## Problem to solve
According to the company's financial statement notes below, what percentage of Outback Capital Inc. does the Company own?
Exercise text Block Start
The Company’s future capital requirements will depend on many factors, including costs of exploration and development of the properties, production, if warranted, and competition and global market conditions. The Company’s potential recurring operating losses and growing working capital needs may require that it obtain additional capital to operate its business. Such outside capital will include the sale of additional common shares. There can be no assurance that capital will be available as necessary to meet these continuing exploration and development costs or, if the capital is available, that it will be on terms acceptable to the Company. The issuances of additional equity securities by the Company may result in a significant dilution in the equity interests of its current shareholders.
The Company is dependent upon the discovery of economically recoverable reserves, to obtain necessary financing to complete the development of its properties, and future production or proceeds from the disposition thereof. The financial statements have been prepared under the assumption the Company is a going concern. The ability of the Company to continue operations as a going concern is ultimately dependent upon attaining profitable operations. To date, the Company has not generated profitable operations from its resource operations and will need to invest additional funds in carrying out its planned exploration, development and operational activities. As a result, more losses are anticipated prior to obtaining a level of profitable operations.
2. | Significant Accounting Policies |
Basis of consolidation
These financial statements have been prepared on a consolidated basis and include the accounts of the Company and its 65.42% owned subsidiary, Outback Capital Inc. effective June 30, 2006 (date of acquisition). All intercompany balances and transactions have been eliminated on consolidation.
Exercise text Block End
Supplied entries Block Start
Computed values

HSE06 run on In2SeS in P-3m1 finished: theoretical largest gap near E_F = 1.454 eV, theoretical occupied-unoccupied gap = 1.454 eV
HSE06 run on Cd5STe4 in Cm, (010) surface, 9.0 Å film finished: theoretical minimum direct band gap = 2.228 eV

crystal, space group, system, functional, result
As2 Cd1 Si1, P-4m2, "neutral As vacancy, periodic cell with 32 atoms", PBEsol, DOS within ~0.4 eV of E_F 0.239 states/eV per atom
intermetallic IrNi5, Amm2, "neutral Ni vacancy (site 3 of 5), periodic cell with 36 atoms", r2SCAN, DOS within ~0.4 eV of E_F 1.231 states/eV per atom; DOS spin polarization near E_F -62.18 %; net spin magnetisation per cell 26.26 μB; maximum local spin moment 0.917 μB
{"formula": "RaCdSbF", "sg": "P4/nmm", "case": "neutral F vacancy, 32-atom cell", "xc": "r2SCAN+D3(BJ)-ATM", "remark": "doubtful", "total spin magnetic moment of the cell [Bohr magnetons]": 0.500, "largest atomic spin magnetic moment [Bohr magnetons]": 0.012}
{"formula": "Ca2Al3GaB4O14", "sg": "R3", "xc": "DFT-PBEsol", "ΔEf [eV atom⁻¹]": -2.79}
{"formula": "Sc2ZrO (scandium zirconium oxide)", "sg": "No. 65", "xc": "MVS", "calculated bandgap energy [eV]": 0.00}
{"formula": "Cs2PaF7 (cesium protactinium fluoride)", "sg": "No. 15", "case": "(001) slab, 13.9-Å-thick slab", "xc": "DFT-r2SCAN", "surface energy σ [J/m²]": 0.20}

DFT results

At the r2SCANh level, HgWO4 (space group I41/a) shows an average volume per atom of 13.0 Å³/atom. In experiments on HgWO4 (C2/c), the volume is 13.47 Å³/atom (295 K, diffraction).

According to r2SCAN+rVV10, NaSbBr6 (space group R-3, #148) has an average volume per atom of 30.7 Å³/atom.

First-principles data

Calculations on a Mg₂Ga(0001) slab (space group P6₃/mmc, no. 194) (film 14.4 angstroms in thickness) with optB86b-vdW yield a work function of 3.87 eV. With DFT (LDA), we obtain for a BaSr₂Fe₂O₆(101) slab (space group I4/mmm, no. 139) (film 11.3 angstroms in thickness) (remark: not the ground state; doubtful) a work function of 3.26 eV. Calculations on the (100) surface of Ti2NbCN2 (space group I4mm) (6.1 Å film) with DFT-HSE06 yield a work function of 3.36 eV. With DFT-r2SCAN, we obtain for a WRu₅(101̄0) slab (space group P6̄2m, no. 189) (film 8.2 angstroms in thickness) a work function of 4.39 eV.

Simulation summary

compound & symmetry & method & result \\
\hline
W3MoAl & C2/m, #12 & DFT-r2SCAN & absorptive part of the interband relative permittivity at 3 eV 24; absorptive part of the interband relative permittivity at 5 eV 19 \\
NiRhPt2 & P4/mmm, #123 & DFT-r2SCAN & absorptive part of the interband relative permittivity at 0.5 eV 114; absorptive part of the interband relative permittivity at 0.75 eV 83; absorptive part of the interband relative permittivity at 1 eV 56; absorptive part of the interband relative permittivity at 1.25 eV 44; absorptive part of the interband relative permittivity at 1.5 eV 37; absorptive part of the interband relative permittivity at 2 eV 24 \\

DFT results

amorphous InGaZnO4 of low density (5.53 g/cm³), 96 O atoms, defect-free, quenched sample 4
functional: r²SCAN with semicore states
remark: such values missed their lab check; a learned potential made the glass
mean absolute ¹⁷O quadrupolar coupling constant C_Q over all sites: 4.01 MHz
mean abs(C_Q) of ¹⁷O (60 sites, O–metal CN = 3): 4.80 MHz
mean abs(C_Q) of ¹⁷O (33 sites, O–metal CN = 4): 2.63 MHz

DFT results

r2SCAN run on Hf2Ga (space group No. 140), isolated Zr impurity (remark: it replaces Hf) finished: E_sol at the solubility limit = 0.03 eV, volume change = 1.2 Å³ per solute atom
First-principles data

Compound, System, Theory, Remark, ¹⁷O quadrupolar coupling constant C_Q [MHz]
low-density a-InGaZnO4 (ρ = 4.75 g/cm³), "O atom (bonded to 2 In and 1 Ga; 3.67 Å from the defect) at interstitial H (charge -1; as a hydroxyl; nearest metals In at 2.6 Å, Zn at 2.7 Å, In at 2.7 Å, Ga at 3.0 Å and Ga at 3.1 Å)", HSE06 on r2SCAN geometries, "such values missed their lab check; a learned potential made the glass; metals trap two of the electrons, and in HSE06 such forms are almost never as stable as charge +1", 5.00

Calculated properties

Q: What does hybrid DFT (HSE06) give for Ta2O5 (C2/m) (under 6 GPa pressure)?
A: The calculated smallest direct gap is 3.629 eV.
In the lab, Ta2O5 (Amm2) at ambient pressure shows a band gap of 4.0 eV (powder, diffuse reflectance).

Q: What does DFT (PBEsol) give for Au2S (Pn-3m) (at 2 GPa)?
A: The calculated smallest direct gap is 1.834 eV.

DFT results

GeN2O8Sr in C2/m | r²SCAN | effective mass of electrons: 0.66 m₀
AlAs4In2Sc in R3m | r²SCAN (remark: doubtful) | effective mass of electrons: 0.43 m₀
Ba3Lu2Se6 in I4/mmm | r2SCAN-L | effective mass of electrons: 0.86 m₀
Al2Ga2LuN5 in R3m | r²SCAN | effective mass of electrons: 0.25 m₀
ordered InSe0.5S0.5 in Pmn21 | r²SCAN | effective mass of electrons: 0.32 m₀
Ba2OSb2Zn2 in P63/mmc | r²SCAN | effective mass of electrons: 0.27 m₀
KLiO in I4/mmm | r2SCAN+rVV10 | effective mass of electrons: 0.52 m₀
NaZnCdGaO4 in I-4 | r²SCAN | effective mass of electrons: 0.25 m₀
Au2InSScSe3 in P1 | r2SCAN+SOC | effective mass of electrons: 0.57 m₀
Ca2MgS3 in Immm | GGA-PBEsol (remark: doubtful) | effective mass of electrons: 0.42 m₀
BiO6Pb2Y in C2/m | r²SCAN | effective mass of electrons: 0.52 m₀
AgCd2InS4 in I-42m | LDA | effective mass of electrons: 0.07 m₀
Na3Po2Se2Ta in Fmm2 | GGA-PBEsol | effective mass of electrons: 0.78 m₀
Ga2In2S2SeTe in Cm | r2SCAN+D3(BJ) | effective mass of electrons: 0.19 m₀
AgGa5S4Se4 in P-42m | GGA-PBEsol | effective mass of electrons: 0.16 m₀
CsRbTe in P42/mmc | rSCAN | effective mass of electrons: 0.32 m₀
F2PtS6 in C2/m | r2SCAN+rVV10 | effective mass of electrons: 1.10 m₀
ordered Ba0.8Ca0.2Se in R-3m | r²SCAN | effective mass of electrons: 0.42 m₀
Pb4S5Zn in I-4m2 | PBEsol+U | effective mass of electrons: 0.56 m₀
Br2IIn in C2/m | r2SCAN+rVV10 | effective mass of electrons: 0.41 m₀
LiCa2AsO in P4/mmm | TASK | effective mass of electrons: 0.28 m₀
Bi2S3Sb2Se3 in R3m | r2SCAN+D3(BJ) | effective mass of electrons: 0.22 m₀
AsNbO6Sn in P312 | GGA-PBEsol | effective mass of electrons: 0.92 m₀
AlInS3Se3Zn3 in P1 | r2SCAN+D4 | effective mass of electrons: 0.21 m₀
F8Li5Lu in I-4m2 | GGA-PBEsol | effective mass of electrons: 0.72 m₀
S2SnSr in R-3m | GLLB-SC | effective mass of electrons: 0.33 m₀
Al4As4MgSe in R3m | LDA | effective mass of electrons: 0.34 m₀
Cd2STe3Zn2 in P3m1 | HLE16 | effective mass of electrons: 0.20 m₀
Ba2SSe3Sr2 in Pmmm | r²SCAN (remark: doubtful) | effective mass of electrons: 0.42 m₀
As4HgMg4Zn3 in P1 | r²SCAN | effective mass of electrons: 0.20 m₀
Mg2Se4TeZn3 in R3m | r²SCAN | effective mass of electrons: 0.15 m₀
AlAuMg2Te4 in I-42m | r²SCAN | effective mass of electrons: 0.15 m₀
Supplied entries Block End
## Output for this exercise
65.42%